Most of these findings come from cash overdrafts, failing to solicit bids and several expenditures exceeding appropriated amounts. Comptroller Director of Communications John Dunn said the repeat findings are concerning.
“It shows us that either there is an unwillingness or a failure to correct problems within a county,” Dunn said. “We urge the county to take a look at the issues noted in this report. Have a audit committee meet regularly to address them.”
The repeat findings range from the solid waste and sanitation fund to loans not being repaid properly.
“One repeat finding dealt with the solid waste and sanitation fund having a deficit in unassigned fund balance,” Dunn said. “Another was the general solid waste and sanitation and ambulance service fund had cash overdrafts during the year. Another was that interfund loans were not issued and repaid properly. The office had deficiencies in the lease purchase of a solid waste truck for at least the second year in a row. Another repeat finding was that the office of the county mayor had purchasing deficiencies. Another repeat finding is that there were no written agreements for solid waste collection services. Those will be the six repeat findings.”
Dunn said it is time for the county to address these findings.
“Our office has been heavily involved in Van Buren County for several months now,” Dunn said. “We continue to receive weekly financial updates from the county. The county has taken action to shore up some of its financial problems. They passed a tax increase as you know. What we are seeing is that there a need to really strengthen more of these financial management issues. These audit findings detail as we said a number of repeated issues. It is time for the county to really fix those lingering problems and take them seriously.”
Dunn said one finding detailed an issue on how the county leaders relay budget information to the county commission.

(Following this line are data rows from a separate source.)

Relaxed structures: PdAs2

Films of PdAs2 with (001) faces were cut to different thicknesses. Each has the bulk's composition, and bare surfaces. The in-plane lattice was held at the bulk's, and all atoms relaxed.

The (001) surface of PdAs2 (C2/c), 5.3 Å film, relaxed in LDA (Quantum ESPRESSO):
6
Lattice="4.6431 0.0021 0 -0.539 4.6117 0 0 0 17.3865" pbc="T T F"
As 3.629 1.916 6.567
Pd 1.258 1.091 7.535
As 3.076 4.373 7.696
As 0.991 2.095 9.69
Pd 2.047 4.521 9.852
As 3.13 2.36 10.819

The (001) surface of PdAs2 (C2/c), 8.0 Å film, relaxed in LDA (Quantum ESPRESSO):
9
Lattice="4.6431 0.0021 0 -0.539 4.6117 0 0 0 20.0366" pbc="T T F"
As 3.468 1.639 6.851
Pd 1.212 0.867 7.646
As 3.456 3.843 8.089
As 0.685 2.614 9.171
Pd 2.018 4.403 10.018
As 3.891 1.58 10.866
As 1.12 0.351 11.948
Pd 3.364 3.327 12.39
As 1.108 2.555 13.185

The (001) surface of PdAs2 (C2/c), 10.6 Å film, relaxed in LDA (Quantum ESPRESSO):
12
Lattice="4.6431 0.0021 0 -0.539 4.6117 0 0 0 22.6867" pbc="T T F"
As 3.682 1.637 6.854
Pd 1.415 0.879 7.696
As 3.555 3.914 8.099
As 0.784 2.635 9.173
Pd 2.142 4.376 10.075
As 3.967 1.657 10.886
As 1.016 0.149 11.8
Pd 3.391 3.265 12.612
As 1.82 1.714 13.513
As 3.306 0.003 14.587
Pd 0.002 2.136 14.991
As 0.491 4.476 15.832

The (001) surface of PdAs2 (C2/c), 13.3 Å film, relaxed in LDA (Quantum ESPRESSO):
15
Lattice="4.6431 0.0021 0 -0.539 4.6117 0 0 0 25.3367" pbc="T T F"
As 3.577 1.572 6.86
Pd 1.288 0.845 7.663
As 3.499 3.842 8.107
As 0.712 2.571 9.193
Pd 2.068 4.324 10.044
As 3.921 1.56 10.906
As 0.984 0.065 11.808
Pd 3.432 3.146 12.668
As 1.775 1.612 13.529
As 3.482 0.12 14.431
Pd 0.153 1.965 15.293
As 1.509 3.718 16.143
As 3.365 2.45 17.23
Pd 1.472 0.832 17.674
As 3.825 0.107 18.477

Relaxed crystal structures

Be2Sn2As3P (C2), relaxed in r2SCANh:
{"group": "C2", "cell": {"a": 12.451, "b": 5.55, "c": 5.55, "beta": 116.31}, "sites": [["Be", "4c", 0.1215, 0, 0.3802], ["Sn", "4c", 0.1241, 0.488, 0.8701], ["As", "2a", 0, 0.7944, 0], ["As", "4c", 0.2499, 0.744, 0.6963], ["P", "2b", 0, 0.1967, 0.5]]}

MgSnAsP (I212121), relaxed in r2SCANh:
{"group": "I2_12_12_1", "cell": {"a": 5.946, "b": 6.015, "c": 11.676}, "sites": [["Mg", "4c", 0, 0.25, 0.1173], ["Sn", "4c", 0, 0.25, 0.6233], ["As", "4a", 0.7544, 0, 0.25], ["P", "4b", 0.25, 0.9909, 0]]}

BeSnAsP (Cc), relaxed in r2SCANh:
{"group": "Cc", "cell": {"a": 7.776, "b": 7.776, "c": 6.74, "beta": 124.95}, "sites": [["Be", "4a", 0, 0.1163, 0], ["Sn", "4a", 0.0119, 0.371, 0.5], ["As", "4a", 0.3544, 0.1514, 0.2498], ["P", "4a", 0.4056, 0.3996, 0.7501]]}

MgSnAs2 (I-42d), relaxed in r2SCANh:
{"group": "I-42d", "cell": {"a": 6.084, "c": 11.865}, "sites": [["Mg", "4a", 0, 0, 0], ["Sn", "4b", 0, 0, 0.5], ["As", "8d", 0.2512, 0.25, 0.125]]}

Cs2SnAs2 (Ibam), relaxed in r2SCANh:
{"group": "Ibam", "cell": {"a": 7.803, "b": 14.824, "c": 6.973}, "sites": [["Cs", "8j", 0.162, 0.3536, 0], ["Sn", "4a", 0, 0, 0.25], ["As", "8j", 0.1731, 0.0976, 0]]}

Cd2Sn2As3P (C2), relaxed in r2SCANh:
{"group": "C2", "cell": {"a": 13.305, "b": 6.089, "c": 6.062, "beta": 116.86}, "sites": [["Cd", "4c", 0.1207, 0, 0.8608], ["Sn", "4c", 0.1242, 0.4888, 0.3773], ["As", "2a", 0, 0.7369, 0], ["As", "4c", 0.2503, 0.7406, 0.7475], ["P", "2b", 0, 0.2554, 0.5]]}

MgSnAsP (Cc), relaxed in r2SCANh:
{"group": "Cc", "cell": {"a": 8.464, "b": 8.467, "c": 7.217, "beta": 126.15}, "sites": [["Mg", "4a", 0, 0.117, 0], ["Sn", "4a", 0.0103, 0.3714, 0.4997], ["As", "4a", 0.3821, 0.1258, 0.2504], ["P", "4a", 0.379, 0.3716, 0.7494]]}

In July 2019, the county had a negative balance of $62,000 in its general fund, but county commissioners got a report showing $230,000 available.
“That is almost a $300,000 difference between the actual amount of money that was in the fund and then what was presented to the county commission,” Dunn said. “It is vitally important that that information be accurate, so that the county commission and other county officials can make good decisions on accurate information at the time of the budget adoption.”
Dunn said once these issues are resolved, Van Buren will be financially stable as long as it follows its budget.